Confirmatory Factor Analysis (CFA)
Abstract
Confirmatory factor analysis (CFA) is a statistical technique used to validate the factor structure of a set of observed variables. It tests whether measured indicators reliably represent underlying latent constructs (Hair et al., 2018).
As demonstrated in the tutorial article on CFA/CB-SEM in SmartPLS by Hair et al. (2025), SmartPLS offers CFA capabilities as part of its covariance-based structural equation modeling (CB-SEM) functionality. With graphical model building and estimation based on maximum likelihood (ML), SmartPLS enables researchers to rigorously assess hypotheses about the relationships between observed and latent variables.
SmartPLS thus serves as a clear alternative to IBM SPSS Amos.
The following screenshot shows CFA results in SmartPLS for Kline’s (2023) textbook example on job satisfaction:

CB-SEM Algorithm Settings for CFA in SmartPLS
Maximum iterations
Defines the maximum number of iterations the optimizer will perform. This should be high enough to ensure convergence.
- Default value: 1,000
Starting value strategy
- Apply configured starting values
Uses user-specified starting values if enabled. Otherwise, default starting values are applied. - Default strategy
Mimics Lavaan’s defaults:- Loadings: Fabin-style estimates
- Path coefficients & covariances: 0.0
- Residual variances: 0.5 × indicator variance
- Latent variances: 0.05
- One-zero strategy
A simpler approach with:- Loadings: 1.0
- Variances: 1.0
- Path coefficients & covariances: 0.0
Stop criteria
- Gradient criterion
Optimizer stops when:||g|| < stop criterion × max(1, ||x||)

------------------------------------

### TASK DESCRIPTION
Please state the default value for maximum iterations in the CB-SEM algorithm settings on the confirmatory factor analysis page.

------------------------------------

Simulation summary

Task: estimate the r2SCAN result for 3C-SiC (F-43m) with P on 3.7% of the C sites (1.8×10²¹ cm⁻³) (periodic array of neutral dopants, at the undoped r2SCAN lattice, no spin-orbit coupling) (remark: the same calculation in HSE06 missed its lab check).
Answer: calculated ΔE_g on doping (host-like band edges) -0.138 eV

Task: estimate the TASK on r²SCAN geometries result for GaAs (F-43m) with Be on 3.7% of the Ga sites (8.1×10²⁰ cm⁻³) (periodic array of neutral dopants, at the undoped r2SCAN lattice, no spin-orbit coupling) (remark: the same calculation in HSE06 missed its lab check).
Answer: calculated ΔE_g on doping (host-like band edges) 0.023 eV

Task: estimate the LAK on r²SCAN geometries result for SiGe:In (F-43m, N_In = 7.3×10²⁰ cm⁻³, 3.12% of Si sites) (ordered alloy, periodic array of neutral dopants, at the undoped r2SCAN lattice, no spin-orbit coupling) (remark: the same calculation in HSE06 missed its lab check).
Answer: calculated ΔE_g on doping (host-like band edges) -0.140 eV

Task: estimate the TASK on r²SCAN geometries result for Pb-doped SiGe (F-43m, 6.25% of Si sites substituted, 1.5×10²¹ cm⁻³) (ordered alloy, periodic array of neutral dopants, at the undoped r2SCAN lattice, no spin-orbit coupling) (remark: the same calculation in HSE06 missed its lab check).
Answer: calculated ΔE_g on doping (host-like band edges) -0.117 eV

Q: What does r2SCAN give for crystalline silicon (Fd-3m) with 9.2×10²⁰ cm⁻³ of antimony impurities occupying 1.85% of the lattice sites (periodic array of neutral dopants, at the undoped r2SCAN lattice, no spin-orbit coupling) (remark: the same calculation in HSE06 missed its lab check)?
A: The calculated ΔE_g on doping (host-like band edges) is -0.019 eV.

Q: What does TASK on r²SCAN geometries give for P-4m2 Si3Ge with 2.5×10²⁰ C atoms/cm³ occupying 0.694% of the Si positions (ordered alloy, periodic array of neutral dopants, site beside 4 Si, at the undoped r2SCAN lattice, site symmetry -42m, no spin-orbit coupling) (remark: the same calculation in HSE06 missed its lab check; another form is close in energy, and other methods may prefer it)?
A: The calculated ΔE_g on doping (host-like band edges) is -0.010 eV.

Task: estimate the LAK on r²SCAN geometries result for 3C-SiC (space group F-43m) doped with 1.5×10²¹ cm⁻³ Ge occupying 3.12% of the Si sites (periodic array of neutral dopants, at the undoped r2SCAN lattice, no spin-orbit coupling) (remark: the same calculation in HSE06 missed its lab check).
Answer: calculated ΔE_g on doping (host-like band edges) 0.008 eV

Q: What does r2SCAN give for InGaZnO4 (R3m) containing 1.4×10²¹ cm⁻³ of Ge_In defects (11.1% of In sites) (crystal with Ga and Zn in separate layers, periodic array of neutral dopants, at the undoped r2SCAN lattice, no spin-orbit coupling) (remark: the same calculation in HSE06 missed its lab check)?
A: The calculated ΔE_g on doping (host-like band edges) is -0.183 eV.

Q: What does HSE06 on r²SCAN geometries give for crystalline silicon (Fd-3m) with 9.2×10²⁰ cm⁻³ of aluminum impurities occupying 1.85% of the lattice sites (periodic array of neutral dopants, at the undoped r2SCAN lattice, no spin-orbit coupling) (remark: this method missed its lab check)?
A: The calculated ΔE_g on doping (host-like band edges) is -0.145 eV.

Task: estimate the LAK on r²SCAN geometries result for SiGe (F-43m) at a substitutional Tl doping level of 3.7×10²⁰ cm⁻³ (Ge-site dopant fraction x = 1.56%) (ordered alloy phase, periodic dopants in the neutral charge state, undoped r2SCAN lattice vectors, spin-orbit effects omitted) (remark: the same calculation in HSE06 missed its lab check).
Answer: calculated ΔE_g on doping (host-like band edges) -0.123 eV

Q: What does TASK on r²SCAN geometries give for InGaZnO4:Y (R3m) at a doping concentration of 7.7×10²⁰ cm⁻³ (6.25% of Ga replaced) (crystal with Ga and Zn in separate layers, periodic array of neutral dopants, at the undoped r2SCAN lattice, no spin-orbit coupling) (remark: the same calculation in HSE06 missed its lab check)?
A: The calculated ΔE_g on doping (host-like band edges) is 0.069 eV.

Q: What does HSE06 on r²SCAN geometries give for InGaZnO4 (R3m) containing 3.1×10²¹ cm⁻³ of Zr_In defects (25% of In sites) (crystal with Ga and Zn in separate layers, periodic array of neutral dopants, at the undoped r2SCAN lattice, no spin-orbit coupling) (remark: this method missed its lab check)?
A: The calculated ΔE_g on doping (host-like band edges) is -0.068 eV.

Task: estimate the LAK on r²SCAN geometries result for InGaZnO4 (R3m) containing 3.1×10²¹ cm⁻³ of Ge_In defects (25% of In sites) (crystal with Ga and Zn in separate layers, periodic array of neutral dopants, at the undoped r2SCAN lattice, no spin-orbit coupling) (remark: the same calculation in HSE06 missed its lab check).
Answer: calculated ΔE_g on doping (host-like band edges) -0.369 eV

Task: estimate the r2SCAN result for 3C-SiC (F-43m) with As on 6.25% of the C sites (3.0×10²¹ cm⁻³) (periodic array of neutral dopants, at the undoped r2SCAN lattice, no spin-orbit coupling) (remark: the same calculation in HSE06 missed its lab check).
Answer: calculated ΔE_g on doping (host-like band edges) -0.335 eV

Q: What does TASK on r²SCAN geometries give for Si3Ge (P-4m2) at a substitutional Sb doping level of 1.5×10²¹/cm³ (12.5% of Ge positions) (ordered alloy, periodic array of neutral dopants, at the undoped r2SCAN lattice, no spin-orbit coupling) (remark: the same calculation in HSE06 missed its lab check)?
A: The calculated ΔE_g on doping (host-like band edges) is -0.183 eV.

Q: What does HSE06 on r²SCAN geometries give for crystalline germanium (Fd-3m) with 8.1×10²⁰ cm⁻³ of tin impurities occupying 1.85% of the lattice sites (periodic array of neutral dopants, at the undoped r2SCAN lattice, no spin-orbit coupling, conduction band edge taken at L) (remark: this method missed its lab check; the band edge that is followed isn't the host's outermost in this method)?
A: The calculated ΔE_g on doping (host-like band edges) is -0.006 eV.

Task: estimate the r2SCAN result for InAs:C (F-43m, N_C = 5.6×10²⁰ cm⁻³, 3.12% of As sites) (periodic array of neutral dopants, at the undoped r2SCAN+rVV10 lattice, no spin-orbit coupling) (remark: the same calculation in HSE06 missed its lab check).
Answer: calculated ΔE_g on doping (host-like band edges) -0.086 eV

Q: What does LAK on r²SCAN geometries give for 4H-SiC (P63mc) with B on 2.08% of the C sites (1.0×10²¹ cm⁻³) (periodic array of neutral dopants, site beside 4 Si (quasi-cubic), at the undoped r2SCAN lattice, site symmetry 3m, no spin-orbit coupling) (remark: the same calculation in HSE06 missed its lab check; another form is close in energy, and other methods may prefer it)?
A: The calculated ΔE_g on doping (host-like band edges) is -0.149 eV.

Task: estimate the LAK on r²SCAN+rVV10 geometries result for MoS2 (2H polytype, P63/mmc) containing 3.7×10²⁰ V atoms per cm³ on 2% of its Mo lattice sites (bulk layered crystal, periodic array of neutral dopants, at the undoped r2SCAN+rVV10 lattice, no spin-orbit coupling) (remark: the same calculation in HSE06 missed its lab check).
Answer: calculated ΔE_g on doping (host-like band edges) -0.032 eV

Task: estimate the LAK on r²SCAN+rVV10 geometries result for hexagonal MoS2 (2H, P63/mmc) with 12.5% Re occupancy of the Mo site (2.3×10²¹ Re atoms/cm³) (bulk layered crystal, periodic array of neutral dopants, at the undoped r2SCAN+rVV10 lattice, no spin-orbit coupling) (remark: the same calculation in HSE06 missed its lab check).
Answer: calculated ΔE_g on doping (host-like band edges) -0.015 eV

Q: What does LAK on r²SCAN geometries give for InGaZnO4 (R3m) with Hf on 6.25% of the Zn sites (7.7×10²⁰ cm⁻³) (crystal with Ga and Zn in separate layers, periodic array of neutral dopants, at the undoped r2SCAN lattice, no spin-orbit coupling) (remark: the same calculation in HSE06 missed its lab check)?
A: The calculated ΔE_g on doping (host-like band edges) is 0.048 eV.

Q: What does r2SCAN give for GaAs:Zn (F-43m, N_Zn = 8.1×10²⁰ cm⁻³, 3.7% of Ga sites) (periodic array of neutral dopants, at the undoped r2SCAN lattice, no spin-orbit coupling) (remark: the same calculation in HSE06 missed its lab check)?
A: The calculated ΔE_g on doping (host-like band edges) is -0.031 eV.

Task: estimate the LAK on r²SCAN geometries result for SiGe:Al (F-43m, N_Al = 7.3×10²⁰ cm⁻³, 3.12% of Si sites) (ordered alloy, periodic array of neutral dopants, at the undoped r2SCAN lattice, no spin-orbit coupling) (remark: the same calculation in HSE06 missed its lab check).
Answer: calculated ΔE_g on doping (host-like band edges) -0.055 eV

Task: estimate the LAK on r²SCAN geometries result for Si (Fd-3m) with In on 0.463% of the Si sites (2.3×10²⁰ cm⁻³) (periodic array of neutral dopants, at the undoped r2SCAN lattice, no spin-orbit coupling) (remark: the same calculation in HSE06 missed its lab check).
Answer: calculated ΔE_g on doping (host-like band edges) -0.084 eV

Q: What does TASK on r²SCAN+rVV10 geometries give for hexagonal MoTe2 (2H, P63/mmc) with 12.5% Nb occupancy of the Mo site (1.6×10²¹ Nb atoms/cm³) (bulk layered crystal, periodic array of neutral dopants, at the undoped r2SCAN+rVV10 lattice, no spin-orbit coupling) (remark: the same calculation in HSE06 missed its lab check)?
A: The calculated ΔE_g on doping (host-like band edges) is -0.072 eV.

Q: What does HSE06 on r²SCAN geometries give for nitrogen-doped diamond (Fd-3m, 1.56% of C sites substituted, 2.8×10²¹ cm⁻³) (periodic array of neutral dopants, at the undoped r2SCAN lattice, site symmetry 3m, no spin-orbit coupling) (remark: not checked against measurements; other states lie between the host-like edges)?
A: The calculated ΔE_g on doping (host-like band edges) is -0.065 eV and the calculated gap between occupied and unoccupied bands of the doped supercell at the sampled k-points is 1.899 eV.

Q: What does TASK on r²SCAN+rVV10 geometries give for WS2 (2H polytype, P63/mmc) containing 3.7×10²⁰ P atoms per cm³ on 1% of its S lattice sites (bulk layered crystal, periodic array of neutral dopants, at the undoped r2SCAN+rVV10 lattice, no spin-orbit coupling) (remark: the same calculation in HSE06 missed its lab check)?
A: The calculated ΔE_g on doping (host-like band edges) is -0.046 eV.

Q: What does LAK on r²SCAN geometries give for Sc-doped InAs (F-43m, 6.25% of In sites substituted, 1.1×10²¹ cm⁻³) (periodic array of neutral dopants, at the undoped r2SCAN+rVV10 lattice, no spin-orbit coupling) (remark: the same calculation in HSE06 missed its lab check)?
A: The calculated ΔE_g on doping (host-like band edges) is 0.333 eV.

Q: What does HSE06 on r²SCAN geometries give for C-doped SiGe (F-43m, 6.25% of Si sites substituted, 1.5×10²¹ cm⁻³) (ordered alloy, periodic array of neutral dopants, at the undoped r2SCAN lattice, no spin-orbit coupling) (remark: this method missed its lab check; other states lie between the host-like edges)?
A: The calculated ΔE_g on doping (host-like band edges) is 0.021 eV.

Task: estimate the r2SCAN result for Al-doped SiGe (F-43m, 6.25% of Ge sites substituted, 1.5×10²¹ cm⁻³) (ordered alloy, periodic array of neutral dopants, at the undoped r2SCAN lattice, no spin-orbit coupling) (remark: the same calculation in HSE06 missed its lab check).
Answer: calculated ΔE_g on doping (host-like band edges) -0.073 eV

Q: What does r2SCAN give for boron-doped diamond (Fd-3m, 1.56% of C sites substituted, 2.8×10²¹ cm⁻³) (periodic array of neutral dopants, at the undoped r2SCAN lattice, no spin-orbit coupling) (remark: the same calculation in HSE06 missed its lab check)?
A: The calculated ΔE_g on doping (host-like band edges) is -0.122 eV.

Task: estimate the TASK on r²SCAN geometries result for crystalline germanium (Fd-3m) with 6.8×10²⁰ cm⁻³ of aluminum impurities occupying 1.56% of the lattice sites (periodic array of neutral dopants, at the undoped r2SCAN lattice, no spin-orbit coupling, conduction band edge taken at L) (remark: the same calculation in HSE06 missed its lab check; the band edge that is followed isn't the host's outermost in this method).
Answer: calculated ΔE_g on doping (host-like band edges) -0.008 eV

------------------------------------

### ANSWER FOR THE TASK
1,000